The City of Edmonton has a new plan to provide more economic opportunities for Indigenous people in communities surrounding the city.
“We really want to understand the perspectives of the Indigenous community and where they are feeling the greatest barriers,” said Roxanne Kits, branch manager for Corporate Procurement & Supply Services.
Edmonton and its surrounding area is home to the second-largest urban Indigenous population in the country.
Establishing a strong relationship with Indigenous communities is a top priority for the city. But to get there, the city is establishing an Indigenous Procurement Advisory Committee.
The group will meet throughout the year to better understand the needs of Indigenous workers and the barriers Indigenous businesses are facing.

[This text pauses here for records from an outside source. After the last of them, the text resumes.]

Q: What does ωB97M-V/C-PCM//B3LYP-D4 give for aqueous Si–F bond cleavage in Si(OH)F2-F by H2O with the assistance of HF (1 M etchant, 3 more waters treated explicitly, associative channel) (remark: this method missed its lab check)?
A: The G(reactant complex) − G(separated reactants) at 25 °C is 39.1 kJ/mol, the relative free energy ΔG of the adduct IM1 at 25 °C (separated reactants taken as zero) is 20.2 kJ/mol, the relative free energy at 25 °C of the adduct formed as the second intermediate, with the sum of the isolated reactants set to zero is 25.8 kJ/mol, the G_rel of TS3 (breaking Si···F bond, 3 H transfers, zero at separated reactants, 25 °C) is 55.6 kJ/mol and the relative Gibbs energy of the post-reaction complex (25 °C, separated reactants as zero) is 28.7 kJ/mol.

Task: estimate the ωB97M-V/C-PCM//B3LYP-D4 result for the aqueous cleavage of the B-N bond of B(NH2)(OH)-NHB(NH2)2 (a cluster model of boron nitride) by HF2⁻ (3 further explicit waters, etchant at 1 mol/L, associative path) (remark: this method missed its lab check).
Answer: G(reactant complex) − G(separated reactants) at 25 °C 40.3 kJ/mol, G(TS1) − G(separated reactants) for B–F formation at 25 °C 67.1 kJ/mol, relative free energy ΔG of the adduct IM1 at 25 °C (separated reactants taken as zero) 12.9 kJ/mol, free energy of the hydrogen-transfer transition state TS2 with respect to the isolated reactants at 25 °C 60.7 kJ/mol, relative free energy at 25 °C of the adduct formed as the second intermediate, with the sum of the isolated reactants set to zero 61.9 kJ/mol and ΔG(separated reactants → adduct IM3) at 25 °C 36.6 kJ/mol

Task: estimate the LC-ωPBE-D3(BJ)/SMD//B3LYP-D4 result for rupture of the Si–O linkage of SiF3-OSi(OH)3 (a molecular model of SiO2) in water on attack by HO2⁻ (whose O–O linkage stays intact) (1 M etchant, 3 more waters treated explicitly, associative channel) (remark: this method missed its lab check).
Answer: G(reactant complex) − G(separated reactants) at 25 °C -13.3 kJ/mol, G(TS1) − G(separated reactants) for Si–O formation at 25 °C -9.6 kJ/mol, relative free energy ΔG of the adduct IM1 at 25 °C (separated reactants taken as zero) -16.8 kJ/mol, relative free energy at 25 °C of the adduct formed as the second intermediate, with the sum of the isolated reactants set to zero -65.4 kJ/mol, ΔG‡ for Si-O bond formation via TS3 measured from the separated reactants at 25 °C -39.4 kJ/mol and ΔG(separated reactants → adduct IM3) at 25 °C -50.8 kJ/mol

Task: estimate the ωB97M-V/SMD//B3LYP-D4 result for the breaking of the silicon-silicon bond in SiH2(SiH3)-SiH3 (a molecular model of silicon) by the OH⁻ ion in water (1 M etchant, 3 more waters treated explicitly, associative channel) (remark: this method missed its lab check).
Answer: G(reactant complex) − G(separated reactants) at 25 °C 32.4 kJ/mol, G(TS1) − G(separated reactants) for Si–O formation at 25 °C 47.6 kJ/mol, relative free energy ΔG of the adduct IM1 at 25 °C (separated reactants taken as zero) 36.4 kJ/mol, Gibbs free energy ΔG at 25 °C of the second transition state, in which the Si–Si bond breaks, referenced to infinitely separated reactants 54.0 kJ/mol, Gibbs free energy of the second intermediate (bond cleaved, new group on the central atom) relative to the separated reactants at 25 °C 36.2 kJ/mol and relative Gibbs energy of the post-reaction complex (25 °C, separated reactants as zero) -64.3 kJ/mol

Task: estimate the ωB97M-V/C-PCM//B3LYP-D4 result for Si-O scission by OH⁻(aq) in Si(OH)3-OSn(OH)3 (Sn silicate cluster) (1 M etchant, 3 more waters treated explicitly, associative channel) (remark: this method missed its lab check; includes the metal's uptake of water; the metal may hold too few waters; forms with a further bridge, which can be much lower, were left out).
Answer: G(reactant complex) − G(separated reactants) at 25 °C -100.8 kJ/mol, free energy of TS1 with respect to the isolated reactants at 25 °C (Si–O formation with 2 H transfers) 1.1 kJ/mol, Gibbs energy of the addition intermediate at 25 °C measured from the isolated reactants -52.6 kJ/mol, ΔG_TS2 relative to the free reactants (Si-O breaking, T = 25 °C) -48.7 kJ/mol and relative Gibbs energy of the post-reaction complex (25 °C, separated reactants as zero) -93.8 kJ/mol

Task: estimate the ωB97M-V/SMD//B3LYP-D4 result for the rupture of the silicon–silicon bond in a SiH(SiH3)2-SiH3 cluster representing silicon by two molecules of HF in aqueous medium (with 3 extra water molecules treated explicitly, 1 mol L⁻¹ preassembled etchant, via an associative pathway) (remark: this method missed its lab check).
Answer: G(reactant complex) − G(separated reactants) at 25 °C 31.1 kJ/mol, free energy of TS1 with respect to the isolated reactants at 25 °C (Si–F formation with 2 H transfers) 118.2 kJ/mol, Gibbs energy of the addition intermediate at 25 °C measured from the isolated reactants 106.0 kJ/mol, ΔG(TS2) vs. separated reactants (Si-Si breaks, H transfer, 25 °C) 133.0 kJ/mol and relative Gibbs energy of the post-reaction complex (25 °C, separated reactants as zero) -38.8 kJ/mol

Task: estimate the ωB97M-V/SMD//B3LYP-D4 result for the aqueous Sn(OH)2F-OSn(OH)3 + HF + H3O⁺ reaction (Sn–O cleavage, SnO2 cluster model) (explicit solvation by 3 extra waters, 1 molar etchant in preassociated form, bond from metal to entering group formed first) (remark: this method missed its lab check; includes the metal's uptake of water; the metal may hold too few waters; forms with a further bridge, which can be much lower, were left out).
Answer: G(reactant complex) − G(separated reactants) at 25 °C -105.0 kJ/mol, relative free energy ΔG of IM1 at 25 °C (bond still intact, new ligand other than water at the metal centre, separated reactants taken as zero) -164.9 kJ/mol, Gibbs free energy of the second intermediate (bond intact, new non-water ligand on the metal) relative to the separated reactants at 25 °C -103.6 kJ/mol, relative Gibbs energy of TS3 (Sn-O scission, 25 °C, separated reactants = 0) -99.2 kJ/mol and relative Gibbs energy of the post-reaction complex (25 °C, separated reactants as zero) -145.0 kJ/mol

Task: estimate the PBE0-D3(BJ)/SMD//B3LYP-D4 result for Si–Si bond cleavage by water in the presence of aqueous F⁻ in the Si model cluster Si(OH)3-SiH3 (1 M etchant, 3 more waters treated explicitly, associative channel) (remark: this method missed its lab check).
Answer: G(reactant complex) − G(separated reactants) at 25 °C 2.0 kJ/mol, G(TS1) − G(separated reactants) for Si–O formation at 25 °C 62.0 kJ/mol, relative free energy ΔG of the adduct IM1 at 25 °C (separated reactants taken as zero) 59.3 kJ/mol, ΔG(TS2) vs. separated reactants (Si-Si breaks, H transfer, 25 °C) 71.7 kJ/mol, Gibbs free energy of the second intermediate (bond cleaved, new group on the central atom) relative to the separated reactants at 25 °C 35.4 kJ/mol and TS3 Gibbs energy vs. free reactants (3 H transfers, 25 °C) 32.9 kJ/mol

“We’ll be developing an Indigenous procurement policy and an Indigenous framework that will be helpful for us in how we structure our procurement opportunities going forward,” Kits said.
Kits said the policy would set aside a number of city contracted opportunities for Indigenous businesses and encourage suppliers bidding on projects to hire a certain number of Indigenous workers.
This is exciting news for the Enoch Cree Nation Chief Operations Officer Ron Minks.
“It is difficult for First Nations and Metis and Indigenous communities to work with some of the other communities just because of a number is different issues and those are things we need to work on to overcome and improve as a society,” Minks said.
Minks said this initiative will provide employment options while addressing a more serious issue.
“We just want to overcome the perceptions and systemic racism, the problems that we’ve endured for a long time,” Minks said.
The city says its goal is to remove barriers while providing a wide range of opportunity for Indigenous people.
The city is recruiting for the Indigenous Procurement Advisory Committee. Interested applicants can find more information online.